4. At Talk to Action, Bruce Wilson notes that the powerful and wealthy Billy Graham Evangelistic Association (check out its Board of Directors: notice anything?) is now running high-profile, full-page ads in battleground states instructing "Christian" voters to vote Republican because the Democrats have endorsed same-sex marriage.  But as Wilson also indicates, after it was noted that the BGEA website contained statements at several spots characterizing Mormonism as an unChristian cult, those statements were suddenly scrubbed from the website and then it temporarily went down, curiously, just as the high-profile ads began to be released.

A friend in Charlotte, North Carolina, emailed me yesterday to tell me the Charlotte Observer ran one of these ads in its Sunday edition.  His comment about the ads: 

Today's Charlotte Observer had a full-page ad by the Billy Graham Evangelistic Association asking voters to choose candidates who respect traditional marriage, oppose abortion, blah, blah, blah.  Billy's picture was in the background and took up the whole page.  Aren't they Christ-like?  I bet that page cost $15,000, and I can't think of one single act that would be more deserving of those funds. 

In case you miss it, that final observation about acts deserving these funds is meant to be sarcastic.

5. At Huffington Post, Anat Hoffman reports that on 16 October, she was arrested by the Israeli police as she conducted a prayer service at the Western Wall to commemorate the centennial of Hadassah.  Her crime and that of the women who gather at the Wailing Wall to pray in the 12 meters of the wall allotted to women (48 meters are reserved for men)?  Hoffman suggests it's that they 1) wear tallits, 2) pray out loud instead of in whispers, and 3) read from the Torah scroll.  Though these practices comply with Jewish law, they're considered by the men running the Western Wall an affront to traditional Jewish values and to the sanctity of the Wall itself.

Hoffman asks an important question about her arrest, and then offers an answer to it:

What is the purpose of arresting a woman, interrogating her, collecting video footage of her every move, questioning witnesses and spending hours writing reports, if at the end charges are never made?
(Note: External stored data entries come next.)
Compound & Space group & Case & Theory & Remark & Result \\
\hline
ordered Mg$_{0.75}$Zn$_{0.25}$Se & P$\bar{4}$3m, cubic & H$_{\mathrm{i}}$ center & HSE & - & transition level above valence band (+1/-1) 1.98 eV; transition level below conduction band (+1/-1) 1.27 eV \\
2H-MoS$_2$ & - & Ni$_{\mathrm{Mo}}$ center & r2SCAN+rVV10 with HSE06 band edges & The perfect crystal gains by a distortion that a defect or a carrier set off in another calculation, so it is probably unstable at 0 K, and these numbers are for the undistorted form & zero phonon line (electron capture at charge 0) 0.82 eV; relaxation energy (electron capture at charge 0) 0.07 eV; emission peak if radiative (electron capture at charge 0) 0.75 eV; emission width at 300 K (electron capture at charge 0) 0.14 eV \\
InGaAs2 & I-42d & Si on Ga's site, in the growth that favours it most & r2SCAN+rVV10 with HSE06 band edges & further charges may be stable & formation energy with Fermi level in mid gap 0.06 eV \\
Sr$_3$Pd$_2$Sb$_4$ (100) & C2/m, monoclinic & top layer a half layer of Sr, then Sb & r2SCAN+rVV10 & - & outer atoms move out from slab middle (Sr) -0.15 Å \\
rutile SnO$_2$ & P4$_2$/mnm, tetragonal & (Zn$_{\mathrm{Sn}}$ + Ta$_{\mathrm{Sn}}$) complex & HSE & - & transition level above valence band (+1/0) 0.43 eV; transition level below conduction band (+1/0) 2.41 eV; transition level above valence band (0/-1) 0.90 eV; transition level below conduction band (0/-1) 1.95 eV \\
Ag$_3$NbS$_4$ & P$\bar{4}$3m, cubic & Ni$_{\mathrm{Nb}}$ center & r2SCAN+rVV10 with HSE06 band edges & further charges may be stable & zero phonon line (electron capture at charge 0) 1.54 eV; relaxation energy (electron capture at charge 0) 0.12 eV; mean phonon energy (electron capture at charge 0) 35 meV; lower bound on the Huang Rhys factor (electron capture at charge 0) 3.6; classical barrier to nonradiative capture (electron capture at charge 0) 4.02 eV; emission peak if radiative (electron capture at charge 0) 1.41 eV \\
BaGeTeO6 & P-6c2 & Te vacancy & r2SCAN with HSE06 band edges & - & transition level above valence band (-1/-2) 3.55 eV; transition level below conduction band (-1/-2) 1.40 eV; transition level above valence band (-3/-4) 4.40 eV; transition level below conduction band (-3/-4) 0.55 eV \\
monoclinic ZrO2 & P21/c & C on O's site next to La on Zr's site & HSE & the host may rearrange around C_O–La_Zr(+5); C_O–La_Zr(+5) may not be converged & transition level above valence band (+5/+3) 2.60 eV; transition level below conduction band (+5/+3) 2.60 eV \\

I believe the purpose of this harassment and treatment is to wear down the leaders of our women's prayer group, to exhaust us into giving up our struggle for this rights.

What do these five reports have in common?  I'll leave it to you to puzzle out your own answers to that question.  For my part, it's fairly clear what they say, taken together, as separate pieces of one overarching narrative.

And it's also clear that what they say about how our world is organized is critically important for us to understand if we expect to build a human community in which every person is valued equally and has equal access to the goods of the world and to the right of self-fulfillment.  It's also very clear to me why groups as disparate as Mormons, many Catholics, quite a few Orthodox Jews, and most conservative evangelicals, who disagree wildly with each other on almost every theological front imaginable, have banded together to see that Messrs. Romney and Ryan are elected in November.

And it's clear to me what the election of those two gentlemen will portend for the human community and its chances at building a more humane world, should they that election occur.